**WHAT TO PRODUCE:**
Using the text below on fixed maturity plans and Zee group debt, answer these questions in full sentences.
(a) By which month did the Zee group promise to resolve its financial troubles?
(b) How large was the exposure of Kotak's FMP series 127 to the Zee group's debt?
(c) To what date did HDFC MF tell investors it was extending the redemption of some of its FMPs?

Fund houses have been aggressively selling fixed maturity plans (FMP) with a promise of high returns in debt securities. Some are now saying that they will not be able to pay the full amount on redemption because they are stuck with debt securities of the Zee group. 
 
On Monday, Kotak Mutual Fund informed its investors that it would not be able to redeem the FMPs, which matured this week, because of their exposure to debt papers issued by companies belonging to the Zee group that are backed by the shares of the Zee group and the fund cannot sell these shares. 
 
The Zee group had got into a ‘standstill’ agreement with the mutual funds (MFs)  in January this year, promising to resolve its financial troubles by September. Kotak’s FMP series 183, which matured on 10th April, has an exposure of Rs108 crore to the Zee group’s debt, while the FMP series 127, which matured on 8 April 2019, had an exposure of Rs81 crore. 
 
HDFC MF, which also has exposure to Zee group, told investors that it was extending the redemption date in some of its FMPs by a little over a year to 29 April 2020. The fund house sent out a letter to investors that it was extending redemption date for its series 35 FMP, which matures on 15 April 2019.

**INFORMATION SHOWN:**
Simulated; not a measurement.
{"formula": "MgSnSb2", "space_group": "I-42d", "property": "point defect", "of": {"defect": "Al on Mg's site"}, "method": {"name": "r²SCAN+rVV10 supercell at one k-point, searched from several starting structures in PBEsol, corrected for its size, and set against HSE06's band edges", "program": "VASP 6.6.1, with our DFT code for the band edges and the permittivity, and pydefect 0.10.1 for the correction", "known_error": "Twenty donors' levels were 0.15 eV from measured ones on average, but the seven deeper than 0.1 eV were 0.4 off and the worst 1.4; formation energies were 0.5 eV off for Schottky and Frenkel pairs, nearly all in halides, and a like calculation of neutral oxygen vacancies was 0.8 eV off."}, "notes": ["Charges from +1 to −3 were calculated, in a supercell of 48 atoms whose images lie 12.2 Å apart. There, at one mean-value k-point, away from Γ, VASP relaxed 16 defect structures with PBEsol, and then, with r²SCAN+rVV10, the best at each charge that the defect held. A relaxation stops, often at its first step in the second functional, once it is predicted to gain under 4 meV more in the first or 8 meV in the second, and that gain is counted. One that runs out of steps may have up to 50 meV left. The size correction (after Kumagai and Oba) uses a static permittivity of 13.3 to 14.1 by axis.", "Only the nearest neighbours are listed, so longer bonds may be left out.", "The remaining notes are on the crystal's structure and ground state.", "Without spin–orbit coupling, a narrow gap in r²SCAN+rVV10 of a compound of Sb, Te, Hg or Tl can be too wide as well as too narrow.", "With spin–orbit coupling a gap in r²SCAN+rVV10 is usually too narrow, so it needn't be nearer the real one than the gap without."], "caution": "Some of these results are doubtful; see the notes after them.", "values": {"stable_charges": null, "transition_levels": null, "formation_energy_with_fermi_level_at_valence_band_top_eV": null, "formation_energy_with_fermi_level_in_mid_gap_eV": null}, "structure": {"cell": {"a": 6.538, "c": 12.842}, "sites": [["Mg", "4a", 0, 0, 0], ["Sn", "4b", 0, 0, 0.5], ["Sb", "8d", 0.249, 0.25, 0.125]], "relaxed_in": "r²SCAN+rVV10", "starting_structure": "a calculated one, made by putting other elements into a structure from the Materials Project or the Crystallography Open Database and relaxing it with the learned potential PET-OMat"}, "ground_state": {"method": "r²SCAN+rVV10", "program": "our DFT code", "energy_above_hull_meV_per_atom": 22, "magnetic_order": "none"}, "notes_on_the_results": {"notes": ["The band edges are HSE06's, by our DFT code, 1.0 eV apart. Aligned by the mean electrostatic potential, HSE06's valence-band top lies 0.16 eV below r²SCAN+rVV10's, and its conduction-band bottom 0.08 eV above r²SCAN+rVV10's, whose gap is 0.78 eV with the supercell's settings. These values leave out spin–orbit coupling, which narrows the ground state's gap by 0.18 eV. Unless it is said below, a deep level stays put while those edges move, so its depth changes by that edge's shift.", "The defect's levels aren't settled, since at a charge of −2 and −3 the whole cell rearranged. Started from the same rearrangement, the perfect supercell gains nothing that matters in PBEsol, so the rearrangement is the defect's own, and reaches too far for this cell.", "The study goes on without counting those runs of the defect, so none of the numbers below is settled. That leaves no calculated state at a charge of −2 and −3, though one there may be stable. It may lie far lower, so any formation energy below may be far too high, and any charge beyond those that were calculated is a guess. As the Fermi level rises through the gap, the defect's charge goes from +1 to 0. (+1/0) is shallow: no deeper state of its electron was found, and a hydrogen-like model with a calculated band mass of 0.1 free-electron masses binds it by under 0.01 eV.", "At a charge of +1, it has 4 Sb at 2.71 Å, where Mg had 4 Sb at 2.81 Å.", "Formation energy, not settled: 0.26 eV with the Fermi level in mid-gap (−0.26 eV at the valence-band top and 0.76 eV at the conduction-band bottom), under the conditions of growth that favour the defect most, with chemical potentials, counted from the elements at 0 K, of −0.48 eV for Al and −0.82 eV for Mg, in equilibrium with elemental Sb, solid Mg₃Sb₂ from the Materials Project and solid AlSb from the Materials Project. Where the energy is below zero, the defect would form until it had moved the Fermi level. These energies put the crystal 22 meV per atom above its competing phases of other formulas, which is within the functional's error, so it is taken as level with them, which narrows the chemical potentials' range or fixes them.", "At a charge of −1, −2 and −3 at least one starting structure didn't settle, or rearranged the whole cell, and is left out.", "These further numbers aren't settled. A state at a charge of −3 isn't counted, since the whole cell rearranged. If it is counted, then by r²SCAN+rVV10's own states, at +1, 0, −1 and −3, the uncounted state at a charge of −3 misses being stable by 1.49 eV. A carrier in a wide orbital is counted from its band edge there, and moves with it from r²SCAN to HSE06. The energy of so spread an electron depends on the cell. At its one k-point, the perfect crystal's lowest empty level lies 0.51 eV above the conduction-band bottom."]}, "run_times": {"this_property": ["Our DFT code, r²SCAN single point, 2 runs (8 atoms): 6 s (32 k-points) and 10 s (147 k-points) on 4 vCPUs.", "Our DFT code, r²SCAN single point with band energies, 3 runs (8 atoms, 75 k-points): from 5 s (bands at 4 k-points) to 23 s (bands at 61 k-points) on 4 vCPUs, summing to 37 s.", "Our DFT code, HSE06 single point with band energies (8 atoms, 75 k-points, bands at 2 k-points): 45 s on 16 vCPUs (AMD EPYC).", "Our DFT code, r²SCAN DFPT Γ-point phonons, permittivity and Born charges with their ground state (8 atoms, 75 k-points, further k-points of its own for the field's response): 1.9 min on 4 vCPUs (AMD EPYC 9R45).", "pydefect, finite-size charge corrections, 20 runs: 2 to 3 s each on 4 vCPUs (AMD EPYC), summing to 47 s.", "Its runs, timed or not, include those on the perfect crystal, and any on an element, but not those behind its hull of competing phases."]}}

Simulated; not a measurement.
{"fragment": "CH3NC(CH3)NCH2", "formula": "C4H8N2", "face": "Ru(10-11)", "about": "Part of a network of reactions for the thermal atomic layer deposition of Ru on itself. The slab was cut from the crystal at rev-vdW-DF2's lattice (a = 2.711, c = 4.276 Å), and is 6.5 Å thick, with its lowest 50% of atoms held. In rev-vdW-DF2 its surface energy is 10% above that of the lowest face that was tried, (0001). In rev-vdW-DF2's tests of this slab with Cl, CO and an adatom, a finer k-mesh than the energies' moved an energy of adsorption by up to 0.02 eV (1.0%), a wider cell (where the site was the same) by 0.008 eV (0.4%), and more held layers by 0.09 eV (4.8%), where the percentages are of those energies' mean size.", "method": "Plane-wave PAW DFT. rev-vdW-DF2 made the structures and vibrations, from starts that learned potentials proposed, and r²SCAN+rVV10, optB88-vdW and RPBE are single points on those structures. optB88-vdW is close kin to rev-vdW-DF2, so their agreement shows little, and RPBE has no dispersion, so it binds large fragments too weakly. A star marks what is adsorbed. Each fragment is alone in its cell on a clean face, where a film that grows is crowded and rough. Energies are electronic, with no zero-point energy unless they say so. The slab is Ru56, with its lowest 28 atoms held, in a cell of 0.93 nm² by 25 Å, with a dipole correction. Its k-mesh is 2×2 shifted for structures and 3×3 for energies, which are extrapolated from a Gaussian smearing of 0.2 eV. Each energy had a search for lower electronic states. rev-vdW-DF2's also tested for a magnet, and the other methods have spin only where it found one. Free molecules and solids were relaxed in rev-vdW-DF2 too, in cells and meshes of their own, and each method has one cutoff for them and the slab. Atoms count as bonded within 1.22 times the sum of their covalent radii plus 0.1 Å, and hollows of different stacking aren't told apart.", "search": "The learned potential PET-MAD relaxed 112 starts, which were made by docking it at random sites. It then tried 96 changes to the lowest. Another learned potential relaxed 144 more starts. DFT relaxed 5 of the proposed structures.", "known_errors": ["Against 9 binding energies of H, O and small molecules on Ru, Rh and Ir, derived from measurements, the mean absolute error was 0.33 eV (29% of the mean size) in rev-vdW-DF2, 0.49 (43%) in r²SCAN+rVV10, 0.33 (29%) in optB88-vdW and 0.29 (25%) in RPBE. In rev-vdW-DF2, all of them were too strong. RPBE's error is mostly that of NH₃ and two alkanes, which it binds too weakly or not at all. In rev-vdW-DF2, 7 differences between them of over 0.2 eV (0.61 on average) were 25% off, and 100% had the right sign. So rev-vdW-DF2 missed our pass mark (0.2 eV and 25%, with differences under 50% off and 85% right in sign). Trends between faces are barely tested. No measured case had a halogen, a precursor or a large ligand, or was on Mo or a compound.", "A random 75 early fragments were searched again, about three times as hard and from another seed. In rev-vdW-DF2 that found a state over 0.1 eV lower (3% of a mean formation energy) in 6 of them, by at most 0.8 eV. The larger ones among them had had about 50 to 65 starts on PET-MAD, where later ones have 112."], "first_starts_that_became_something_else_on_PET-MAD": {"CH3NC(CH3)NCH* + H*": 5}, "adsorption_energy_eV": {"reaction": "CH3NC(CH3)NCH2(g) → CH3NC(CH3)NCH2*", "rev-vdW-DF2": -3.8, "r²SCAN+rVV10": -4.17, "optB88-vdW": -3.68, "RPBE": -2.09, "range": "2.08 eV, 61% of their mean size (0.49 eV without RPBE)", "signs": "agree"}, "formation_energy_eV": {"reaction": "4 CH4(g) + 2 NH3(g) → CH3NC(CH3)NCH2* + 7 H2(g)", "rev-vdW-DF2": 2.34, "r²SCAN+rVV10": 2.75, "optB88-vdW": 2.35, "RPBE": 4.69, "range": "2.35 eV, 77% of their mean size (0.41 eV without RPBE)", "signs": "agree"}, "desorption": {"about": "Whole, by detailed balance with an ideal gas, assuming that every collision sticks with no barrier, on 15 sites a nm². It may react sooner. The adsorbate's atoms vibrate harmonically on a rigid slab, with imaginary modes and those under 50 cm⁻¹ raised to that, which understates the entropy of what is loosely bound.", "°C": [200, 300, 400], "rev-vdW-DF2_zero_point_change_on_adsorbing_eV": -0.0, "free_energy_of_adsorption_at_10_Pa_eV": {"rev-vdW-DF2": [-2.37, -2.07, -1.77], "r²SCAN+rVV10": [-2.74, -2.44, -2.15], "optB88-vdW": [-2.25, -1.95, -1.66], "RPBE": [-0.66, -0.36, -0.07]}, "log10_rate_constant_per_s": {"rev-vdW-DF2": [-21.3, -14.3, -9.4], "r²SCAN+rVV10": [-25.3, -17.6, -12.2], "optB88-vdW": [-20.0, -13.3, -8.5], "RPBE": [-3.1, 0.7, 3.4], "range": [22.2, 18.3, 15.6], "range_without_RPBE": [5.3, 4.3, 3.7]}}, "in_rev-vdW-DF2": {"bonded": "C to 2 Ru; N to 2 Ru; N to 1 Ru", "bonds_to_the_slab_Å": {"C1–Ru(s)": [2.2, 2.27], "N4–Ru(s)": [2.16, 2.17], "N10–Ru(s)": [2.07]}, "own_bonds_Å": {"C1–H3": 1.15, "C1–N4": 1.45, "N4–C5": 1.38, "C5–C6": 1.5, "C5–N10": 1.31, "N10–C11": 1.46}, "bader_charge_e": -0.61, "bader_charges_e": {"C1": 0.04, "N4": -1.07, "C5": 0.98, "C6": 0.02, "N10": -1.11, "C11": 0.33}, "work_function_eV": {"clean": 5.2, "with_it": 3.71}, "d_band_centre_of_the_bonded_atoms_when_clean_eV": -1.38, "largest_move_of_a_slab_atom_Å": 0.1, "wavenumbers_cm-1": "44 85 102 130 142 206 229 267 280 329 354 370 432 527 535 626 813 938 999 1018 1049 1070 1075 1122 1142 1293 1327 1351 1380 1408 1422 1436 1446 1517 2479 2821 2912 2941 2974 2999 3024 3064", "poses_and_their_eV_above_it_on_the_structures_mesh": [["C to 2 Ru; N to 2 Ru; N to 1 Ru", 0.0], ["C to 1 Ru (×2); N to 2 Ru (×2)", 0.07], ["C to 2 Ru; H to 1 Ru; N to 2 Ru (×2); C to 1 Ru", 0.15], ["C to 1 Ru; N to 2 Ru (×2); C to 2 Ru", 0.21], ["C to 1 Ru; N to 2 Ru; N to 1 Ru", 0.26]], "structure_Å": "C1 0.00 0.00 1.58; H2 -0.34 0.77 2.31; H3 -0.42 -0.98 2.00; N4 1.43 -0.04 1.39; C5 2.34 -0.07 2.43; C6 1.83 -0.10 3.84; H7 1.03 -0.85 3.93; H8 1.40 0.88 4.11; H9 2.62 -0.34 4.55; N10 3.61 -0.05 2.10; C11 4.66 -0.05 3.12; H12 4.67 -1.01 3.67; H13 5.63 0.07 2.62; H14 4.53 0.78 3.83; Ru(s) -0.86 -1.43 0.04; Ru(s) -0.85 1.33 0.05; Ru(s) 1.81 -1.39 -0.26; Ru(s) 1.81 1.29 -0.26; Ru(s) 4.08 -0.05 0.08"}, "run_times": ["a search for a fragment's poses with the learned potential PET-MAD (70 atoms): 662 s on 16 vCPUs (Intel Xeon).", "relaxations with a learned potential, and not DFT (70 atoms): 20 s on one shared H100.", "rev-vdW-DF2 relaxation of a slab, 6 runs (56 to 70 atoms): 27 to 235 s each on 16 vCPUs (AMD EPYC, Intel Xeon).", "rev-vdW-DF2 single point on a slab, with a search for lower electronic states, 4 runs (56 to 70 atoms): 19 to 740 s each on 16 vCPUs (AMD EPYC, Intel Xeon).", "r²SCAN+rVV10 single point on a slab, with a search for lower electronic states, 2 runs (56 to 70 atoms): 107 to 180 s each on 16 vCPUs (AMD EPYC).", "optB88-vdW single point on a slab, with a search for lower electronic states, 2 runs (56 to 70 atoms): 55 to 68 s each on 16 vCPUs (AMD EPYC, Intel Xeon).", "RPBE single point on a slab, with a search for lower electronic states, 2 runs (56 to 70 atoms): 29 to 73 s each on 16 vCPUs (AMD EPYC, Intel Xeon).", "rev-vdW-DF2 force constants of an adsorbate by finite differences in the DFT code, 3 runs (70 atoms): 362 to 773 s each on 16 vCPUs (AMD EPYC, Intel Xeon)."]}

**RESULT OF THIS TASK:**
(a) The Zee group promised to resolve its financial troubles by September.
(b) Kotak's FMP series 127 had an exposure of Rs81 crore to the Zee group's debt.
(c) HDFC MF told investors that it was extending the redemption date to 29 April 2020.